● **TASK GOAL**: Reproduce word for word, from the entries below, the line with "DD-RSH-CAM run on", the line with "HSE06 run on NaHClBr", and every line between them, and nothing more.

● **INFORMATION GIVEN**:
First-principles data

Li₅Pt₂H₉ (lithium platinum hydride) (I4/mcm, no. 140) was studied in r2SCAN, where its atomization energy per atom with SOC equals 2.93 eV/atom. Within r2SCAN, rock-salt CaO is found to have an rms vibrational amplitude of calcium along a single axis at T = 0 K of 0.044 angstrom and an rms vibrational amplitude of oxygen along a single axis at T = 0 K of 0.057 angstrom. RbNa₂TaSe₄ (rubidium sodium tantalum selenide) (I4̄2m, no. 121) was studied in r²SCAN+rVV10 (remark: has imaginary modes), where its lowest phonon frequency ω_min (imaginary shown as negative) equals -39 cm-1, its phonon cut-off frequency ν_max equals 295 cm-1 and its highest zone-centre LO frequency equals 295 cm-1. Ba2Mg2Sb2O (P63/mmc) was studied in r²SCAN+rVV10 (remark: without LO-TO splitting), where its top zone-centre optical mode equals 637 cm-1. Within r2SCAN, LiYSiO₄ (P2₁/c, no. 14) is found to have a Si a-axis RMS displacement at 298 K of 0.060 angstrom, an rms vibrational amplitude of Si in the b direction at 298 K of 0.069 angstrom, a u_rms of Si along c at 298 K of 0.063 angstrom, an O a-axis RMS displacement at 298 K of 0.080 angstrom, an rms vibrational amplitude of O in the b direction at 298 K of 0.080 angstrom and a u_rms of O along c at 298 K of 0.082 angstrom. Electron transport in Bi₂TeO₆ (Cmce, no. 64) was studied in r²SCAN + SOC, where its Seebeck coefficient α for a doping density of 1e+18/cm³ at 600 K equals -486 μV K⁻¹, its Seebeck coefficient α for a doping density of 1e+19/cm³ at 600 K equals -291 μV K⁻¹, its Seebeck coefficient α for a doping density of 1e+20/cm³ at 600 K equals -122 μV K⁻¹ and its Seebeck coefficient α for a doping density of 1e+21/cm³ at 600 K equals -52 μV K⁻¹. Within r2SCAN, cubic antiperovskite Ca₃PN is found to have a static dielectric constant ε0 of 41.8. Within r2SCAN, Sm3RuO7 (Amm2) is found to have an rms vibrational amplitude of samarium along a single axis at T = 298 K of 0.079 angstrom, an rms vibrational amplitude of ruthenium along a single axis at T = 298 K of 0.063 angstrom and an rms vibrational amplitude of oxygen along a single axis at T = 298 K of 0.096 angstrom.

* * *

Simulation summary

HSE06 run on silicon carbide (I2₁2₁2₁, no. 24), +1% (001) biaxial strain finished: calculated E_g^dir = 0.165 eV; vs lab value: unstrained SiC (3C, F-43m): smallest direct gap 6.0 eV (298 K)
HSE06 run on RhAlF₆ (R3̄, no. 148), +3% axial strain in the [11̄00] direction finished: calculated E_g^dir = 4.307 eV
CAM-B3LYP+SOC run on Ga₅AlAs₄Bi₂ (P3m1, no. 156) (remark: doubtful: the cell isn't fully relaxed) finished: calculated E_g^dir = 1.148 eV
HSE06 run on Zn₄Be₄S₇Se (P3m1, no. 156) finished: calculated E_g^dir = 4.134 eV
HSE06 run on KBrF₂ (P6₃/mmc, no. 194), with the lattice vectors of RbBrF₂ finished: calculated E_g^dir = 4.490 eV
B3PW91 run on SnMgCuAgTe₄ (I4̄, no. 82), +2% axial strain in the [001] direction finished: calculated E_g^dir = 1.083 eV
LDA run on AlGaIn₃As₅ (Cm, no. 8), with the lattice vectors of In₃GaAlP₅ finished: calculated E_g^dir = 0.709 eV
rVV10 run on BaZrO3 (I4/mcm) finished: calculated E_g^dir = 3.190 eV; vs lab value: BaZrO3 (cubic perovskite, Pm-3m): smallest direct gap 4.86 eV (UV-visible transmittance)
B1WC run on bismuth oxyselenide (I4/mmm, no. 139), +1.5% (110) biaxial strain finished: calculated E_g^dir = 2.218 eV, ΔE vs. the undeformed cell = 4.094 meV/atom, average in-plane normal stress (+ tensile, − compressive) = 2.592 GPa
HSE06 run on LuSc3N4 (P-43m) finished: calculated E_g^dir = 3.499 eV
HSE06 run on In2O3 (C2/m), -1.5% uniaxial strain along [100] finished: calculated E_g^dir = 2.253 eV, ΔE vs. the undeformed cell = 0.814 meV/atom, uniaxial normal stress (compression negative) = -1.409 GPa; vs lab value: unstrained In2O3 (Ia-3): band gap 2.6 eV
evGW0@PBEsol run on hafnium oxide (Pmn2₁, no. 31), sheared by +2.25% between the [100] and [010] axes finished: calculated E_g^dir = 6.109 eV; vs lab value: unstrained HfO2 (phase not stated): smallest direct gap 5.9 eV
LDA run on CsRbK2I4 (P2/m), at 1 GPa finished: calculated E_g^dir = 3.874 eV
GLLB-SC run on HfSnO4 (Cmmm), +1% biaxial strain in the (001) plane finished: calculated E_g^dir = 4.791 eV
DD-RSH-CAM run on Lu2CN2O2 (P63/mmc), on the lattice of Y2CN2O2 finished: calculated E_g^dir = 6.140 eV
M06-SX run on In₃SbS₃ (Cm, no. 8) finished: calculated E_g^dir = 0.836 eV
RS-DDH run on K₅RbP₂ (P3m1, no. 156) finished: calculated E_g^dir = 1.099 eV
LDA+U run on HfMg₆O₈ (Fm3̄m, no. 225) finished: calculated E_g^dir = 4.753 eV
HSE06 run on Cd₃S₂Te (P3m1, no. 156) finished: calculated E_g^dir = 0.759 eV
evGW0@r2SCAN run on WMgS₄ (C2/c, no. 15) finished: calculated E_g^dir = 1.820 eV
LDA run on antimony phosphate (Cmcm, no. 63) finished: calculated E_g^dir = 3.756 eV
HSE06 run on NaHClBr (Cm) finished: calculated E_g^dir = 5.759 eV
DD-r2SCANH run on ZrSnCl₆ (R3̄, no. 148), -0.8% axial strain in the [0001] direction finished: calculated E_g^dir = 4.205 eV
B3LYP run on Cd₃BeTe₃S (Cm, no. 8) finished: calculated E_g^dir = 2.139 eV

==

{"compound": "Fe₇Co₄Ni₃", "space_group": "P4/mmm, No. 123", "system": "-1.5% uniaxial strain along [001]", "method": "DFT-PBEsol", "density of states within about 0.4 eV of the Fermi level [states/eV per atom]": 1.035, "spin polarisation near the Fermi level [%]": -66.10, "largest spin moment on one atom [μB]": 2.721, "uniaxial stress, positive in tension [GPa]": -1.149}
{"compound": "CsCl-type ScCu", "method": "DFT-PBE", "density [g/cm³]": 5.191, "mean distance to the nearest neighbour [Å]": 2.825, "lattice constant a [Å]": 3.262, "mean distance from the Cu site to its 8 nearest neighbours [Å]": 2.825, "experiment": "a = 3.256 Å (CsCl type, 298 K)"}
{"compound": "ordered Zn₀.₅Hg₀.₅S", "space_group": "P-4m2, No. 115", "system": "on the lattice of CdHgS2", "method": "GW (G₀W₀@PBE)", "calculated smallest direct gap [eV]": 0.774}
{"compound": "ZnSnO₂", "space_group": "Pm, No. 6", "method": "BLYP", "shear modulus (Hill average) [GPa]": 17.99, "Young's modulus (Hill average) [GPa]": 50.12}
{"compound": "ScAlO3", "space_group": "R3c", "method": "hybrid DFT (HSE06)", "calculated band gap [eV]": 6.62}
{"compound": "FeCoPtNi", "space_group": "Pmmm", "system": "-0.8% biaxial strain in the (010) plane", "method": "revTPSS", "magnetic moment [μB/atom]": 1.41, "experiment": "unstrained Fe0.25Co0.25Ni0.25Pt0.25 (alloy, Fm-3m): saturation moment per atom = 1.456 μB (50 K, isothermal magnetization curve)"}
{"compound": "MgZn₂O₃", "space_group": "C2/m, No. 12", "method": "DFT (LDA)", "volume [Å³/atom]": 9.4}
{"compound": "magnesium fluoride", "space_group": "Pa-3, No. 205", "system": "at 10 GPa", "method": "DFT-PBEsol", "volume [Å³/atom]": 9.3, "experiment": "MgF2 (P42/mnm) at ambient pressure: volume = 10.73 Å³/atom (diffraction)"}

● **OUTPUT FOR THIS TASK**:
DD-RSH-CAM run on Lu2CN2O2 (P63/mmc), on the lattice of Y2CN2O2 finished: calculated E_g^dir = 6.140 eV
M06-SX run on In₃SbS₃ (Cm, no. 8) finished: calculated E_g^dir = 0.836 eV
RS-DDH run on K₅RbP₂ (P3m1, no. 156) finished: calculated E_g^dir = 1.099 eV
LDA+U run on HfMg₆O₈ (Fm3̄m, no. 225) finished: calculated E_g^dir = 4.753 eV
HSE06 run on Cd₃S₂Te (P3m1, no. 156) finished: calculated E_g^dir = 0.759 eV
evGW0@r2SCAN run on WMgS₄ (C2/c, no. 15) finished: calculated E_g^dir = 1.820 eV
LDA run on antimony phosphate (Cmcm, no. 63) finished: calculated E_g^dir = 3.756 eV
HSE06 run on NaHClBr (Cm) finished: calculated E_g^dir = 5.759 eV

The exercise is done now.